By Bill Murray
May 19 (Bloomberg) -- Crude oil rebounded from a three-month low on expectations rising gasoline demand in the U.S. will stretch supplies as drivers take to the roads this summer.
U.S. gasoline supplies increased last week as refineries returned to full production after seasonal maintenance. A record 37.2 million Americans will take trips during the U.S. Memorial Day weekend in late May, an increase of more than 2 percent from last year, said AAA, the largest U.S. travel organization.
``Everyone is waiting for increased gasoline demand to hit next month,'' said Simon Wardell, an analyst with Global Insight Inc. in London. ``That should start to see a few dents made in the gasoline stocks. Most people would expect that a decline in petrol stocks would lead to a decline in crude stocks.''
Crude for June delivery rose 22 cents to $47.47 at 11:55 a.m. London time after falling to $46.88 a barrel in electronic trading on the New York Mercantile Exchange, the lowest intra-day price since Feb. 14. London's Brent contract for July rose 12 cents to $48.27 a barrel.
Oil has fallen 19 percent since reaching a record $58.28 a barrel April 4. Prices are up 13 percent from a year ago.
Yesterday, oil fell $1.72, or 3.5 percent, to $47.25 a barrel after the Energy Department said crude stockpiles grew more than expected.
Growing Supplies
U.S. crude supplies rose 4.3 million barrels to 334 million last week and are now 25.1 million barrels, or 8.1 percent, above the five-year average for the week, the Energy Department said. The gain was four times more than expected and gave the U.S. its biggest stockpiles of crude since June 1999.
Gasoline supplies rose 1.1 million barrels to 214.8 million last week, the report said. Refineries operated at 94 percent of capacity last week, up 2.2 percentage points from a week before.

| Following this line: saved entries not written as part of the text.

Relaxed structures: YAgGe

In YAgGe, one Ge atom in 9 (next to 3 Ag and 6 Y) was replaced by Si or Ga. All runs used one cell of 27 atoms, in which the atoms and the lattice relaxed.

YAgGe (P31m), relaxed in PBEsol (VASP):
{"group": "P31m", "cell": {"a": 7.052, "c": 4.165}, "sites": [["Ag", "3c", 0, 0.2497, 0.5], ["Ge", "1a", 0, 0, 0.9999], ["Ge", "2b", "1/3", "2/3", 0.5], ["Y", "3c", 0, 0.5831, 0.0001]]}

Si substituting for Ge (next to 3 Ag and 6 Y) in YAgGe (P31m), 1 in 9, relaxed in PBEsol (VASP):
{"group": "R3", "cell": {"a": 12.193, "c": 12.5}, "sites": [["Ag", "9b", 0.1659, 0.7494, 0.4997], ["Ag", "9b", 0.1664, 0.75, 0.167], ["Ag", "9b", 0.169, 0.7474, 0.8334], ["Ge", "3a", 0, 0, 0.5004], ["Ge", "3a", 0, 0, 0.8329], ["Ge", "9b", 0.0001, 0.6661, 0.6667], ["Ge", "9b", 0.0004, 0.3335, 0.8333], ["Si", "3a", 0, 0, 0.1667], ["Y", "9b", 0.055, 0.1938, 0.3334], ["Y", "9b", 0.0551, 0.1938, 0.9999], ["Y", "9b", 0.0556, 0.1948, 0.6667]]}

Ga substituting for Ge (next to 3 Ag and 6 Y) in YAgGe (P31m), 1 in 9, relaxed in PBEsol (VASP):
{"group": "R3", "cell": {"a": 12.219, "c": 12.515}, "sites": [["Ag", "9b", 0.1653, 0.7485, 0.8331], ["Ag", "9b", 0.1664, 0.7502, 0.5], ["Ag", "9b", 0.167, 0.7484, 0.1669], ["Ga", "3a", 0, 0, 0.5003], ["Ge", "3a", 0, 0, 0.1666], ["Ge", "3a", 0, 0, 0.8331], ["Ge", "9b", 0.0001, 0.3324, 0.1666], ["Ge", "9b", 0.0009, 0.6671, 0], ["Y", "9b", 0.0545, 0.1938, 0.3334], ["Y", "9b", 0.0549, 0.1939, 0.9998], ["Y", "9b", 0.0553, 0.1944, 0.6667]]}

``I was surprised by the scale of the build-up,'' said Dariusz Kowalczyk, an investment strategist at CFC Securities in Honk Kong. Gasoline ``production was the highest since early December, but its increase merely balanced lower imports. It was slower demand that caused inventory growth to be much higher than expected.''
Gasoline demand fell last month, according to a report by the American Petroleum Institute. Nine million barrels a day were consumed, a 0.6 percent decline from a year earlier, the monthly report by the industry-funded group showed.
``We had close to record import levels last week and refining runs are up,'' said Christopher Bellew, a broker with Bache Securities Ltd. in London. ``The whole market seems fairly well-supplied.''
Imports surged 8.7 percent to an average 10.9 million barrels a day. Imports have averaged 10.2 million barrels a day so far this year, up 4.9 percent from the same period in 2004.
Gasoline for June delivery rose 0.56 cent, or 0.4 percent, to $1.42 a gallon in New York.
Demand Peaks
World oil demand peaks in the fourth quarter, when refiners build up stockpiles of heating fuel for the northern hemisphere winter. Concern refiners won't be able to meet that demand means late-year oil contracts have cost more than contracts for the nearest month since mid-March. Oil for December delivery costs $3.90 a barrel more than oil for June delivery.
Global oil demand will grow 2.2 percent in 2005 to 84.3 million barrels a day, the International Energy Agency said May 11. It maintained a fourth-quarter forecast of 86.1 million barrels and cut its forecast for the need for OPEC crude, or the call on OPEC, by 100,000 barrels, to 29.2 million barrels a day.
Increased production from non-OPEC producers, rising stockpiles and an increase in OPEC's spare capacity will reduce the effect on winter prices, the Paris-based agency said.
OPEC pumped 30 million barrels a day in April, Bloomberg data show. Saudi Arabia, OPEC's main producer and the world's largest oil exporter, won't reduce supplies even as stockpiles grow and prices fall, Oil Minister Ali al-Naimi said May 17.
Russia, the world's second-largest oil exporter, plans to build new rail lines to boost shipments to China to as much as 70 million tons by 2007, OAO Russian Railways said May 17. Russia increased shipments to China by 53 percent to 2.3 million tons in the first quarter, all of it by rail.